Johnson, who began playing baseball at 5 or 6 with her uncle, whom she refers to as "Bones," faced some problems along the way.
During one game, Johnson was heckled by a player on an opposing team who said she’d never strike him out because “I was no bigger than a peanut,” Johnson said. When she struck him out, the crowd went wild, giving her her nickname.
As a little girl living with her grandmother in South Carolina, Johnson said she’d play baseball after school because she had nothing else to do. Once she realized she loved it, she wanted to play all the time, she told the students.
When one girl asked Johnson if she was ever tormented for playing ball with the boys, Johnson told her it did not matter.
“Baby, when you want to do something, regardless of how much you’re tormented, you continue to do what you want,” Johnson said. “Eventually, you get it done.”
Looking to Jackie Robinson as both a hero and a role model, Johnson said he was her favorite player, regardless of the team on which he played.
While playing, however, she wasn’t always a nice girl. When a student asked if she ever spiked a player, meaning did she ever slide into home plate and hit the catcher with the spikes on the bottom of her shoes, she smiled.
“I might’ve done that a time or two,” she said.
She also admitted to hitting a player with a pitch if he was too close to the plate.
“I was mean,” Johnson laughed.
WITH AN OVERALL record of 33 wins and eight losses, Johnson retired from baseball when the League dissolved in 1955. She was a member of the championship team in 1954, the year she met Jackie Robinson and was a member of the All Pro team during its first game in Richmond.
These days, Johnson is a manager of the Negro Baseball League Memorabilia Shop in Prince George’s County, Md., where she began work after retiring from 30 years as a nurse.
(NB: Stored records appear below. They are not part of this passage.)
Computed values

According to PBE+U, CrAsO4 [P21/c] has a total magnetic moment per atom of 0.0 μB per atom.
At the r²SCAN level, ScTiTaNbCN3 [P3m1] shows a total magnetic moment per atom of 0.0 μB per atom.
According to r2SCAN+rVV10, rhombohedral strontium europium sulfide (SrEuS₂) [R3̄m] (remark: the magnetic order is undecided) has a total magnetic moment per atom of 1.8 μB per atom.
According to GGA-PBE, cubic intermetallic NaPd₆Pb [Fm3̄m] has a total magnetic moment per atom of 0.0 μB per atom.
According to GGA-PBE, cubic zirconium germanide (ZrGe) [Fm3̄m] has a total magnetic moment per atom of 0.0 μB per atom.
At the r2SCAN+U level, Rb2MnO3 [Cmcm] shows a total magnetic moment per atom of 0.0 μB per atom.
According to r2SCAN+rVV10, Ca2SnBr6 [P-3m1] has a total magnetic moment per atom of 0.0 μB per atom.
According to GGA-PBE, monoclinic LaWBO₆ [P2₁] has a total magnetic moment per atom of 0.0 μB per atom.
According to r²SCAN, monoclinic strontium tantalum molybdenum oxide (Sr₂TaMoO₆) [P2₁/m] has a total magnetic moment per atom of 0.0 μB per atom.
According to r²SCAN, orthorhombic rubidium calcium zirconium fluoride (RbCaZrF₇) [Cmcm] has a total magnetic moment per atom of 0.0 μB per atom.
At the r²SCAN level, Ra(N3)2 [C2/m] shows a total magnetic moment per atom of 0.0 μB per atom.
At the r²SCAN level, tetragonal titanium vanadium carbide (TiV₂C₃) [I4/mmm] shows a total magnetic moment per atom of 0.0 μB per atom.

She and her husband, Emanuel Livingston, live in Washington, D.C. and make several trips each year to schools to tell students her story.
“I am history,” she said as the second group of students began to fill the library. “I’m quite sure there were women before me who were just as good or better but they didn’t have the chance to play professional ball. This is something the children need to know about.”
During her presentations, Johnson said she urges the children to think about segregation and hatred, reminding them that they should try to “learn to play and live and enjoy each other.”
Bill Annette, a parent of a fifth grader at Hunt Valley, found Johnson in Maryland after reading a book written about her.
“My daughter Katie was very impressed with her,” he said. “Kids complain about reading books because it’s hard for them to relate to it," he said. "How often do they get to meet someone who’s had a book written about them?"
Johnson made quite an impression on the students as well.
“I like that she played baseball for five years,” said second grade student Austin Veal.
Johnson was “pretty cool,” said second grader Haley Hopkins. “I was surprised she played for a really long time. The most interesting thing was that she went to the championship game.”
Fifth graders Jae Jeong and Ethan McClellan enjoyed the presentation as well.
“She played every day after school,” Jae said. “I was surprised that she had an 87 mile-per-hour pitch.”
Ethan said he learned a lot from Johnson, including “if you want to live your dream, you’ve got to keep going with it.”
Hunt Valley librarian Anne Calabrese said she was thrilled to have the chance for Johnson to speak to the students.
“This teaches the students that you don’t have to give up your dreams, you can reach them with hard work,” Calabrese said. “For the girls especially, I think they needed to hear that they can go out and do anything. It’s good for the boys to hear that too.”